Mbaye, 35, seems to have settled into a pattern in which he coasts through fights. He is talented and he hits sharply, but he is far too languid in his approach to the task at hand. Old-time boxing guys would have labelled him a lazy fighter.
In his last fight, Mbaye barely scraped home against Britains Colin Lynes. In his last fight before this, Mbaye was an extremely narrow (some would say fortunate) winner over the Welsh southpaw Barrie Jones.
Mbaye looked good blowing out Ameth Diaz in four rounds, but the Panamanian boxer, as we all know, does not take a punch at all well. M'baye was outworked and outhustled by Herman Ngoudjo and Gavin Rees. He had a golden opportunity to take command against Ngoudjo when his opponents left eye began to swell and close from the fourth round, but Mbaye just wouldnt commit himself to an earnest attack and he allowed himself to be outpointed.
In three of his last four fights, then, Mbaye has been disappointing. He is moving up from junior welter for Fridays bout and apparently feels stronger. Mbaye has been training in Florida, so it would appear that he is serious. Will he, though, let his hands go once the fight starts on Friday?
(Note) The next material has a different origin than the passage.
# Values estimated by a neural network for real and hypothetical materials

Pd3Ag on amorphous SiO2 | ML-DFT (r2SCAN) (remark: a learned potential made the glass; this method failed a lab check) | effective work function of the metal on the dielectric 4.46 eV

Decarie is unbeaten and he was a four-time Canadian amateur champion who boxed in international tournaments such as the Commonwealth Games and Pan-American Games. He is a competent boxer who throws his punches with good form although not much power. He is a busy fighter, though, and that could be the key on Friday. If Decarie can keep the pressure on Mbaye, and keep the punches flowing, he can win.
Mbaye is the puncher in the fight, and I understand that Decarie was legitimately dropped by the distinctly average Brian Camechis, although the referee ruled a slip. Mbaye is unlikely to get Decarie out of the fight with one punch, though. Perhaps Mbaye will fight hard and open up with combinations the way he did in his impressive wins over Ameth Diaz and Raul Balbi, but there is perhaps a greater likelihood of the 27-year-old Decarie stealing a decision on willingness and workrate.
The site makes Mbaye the logical favourite, but I see Decarie coming out on top with a close, perhaps split, decision victory. Mbaye will be landing the harder punches but my suspicion is that he will not throw enough of them to sway the verdict his way.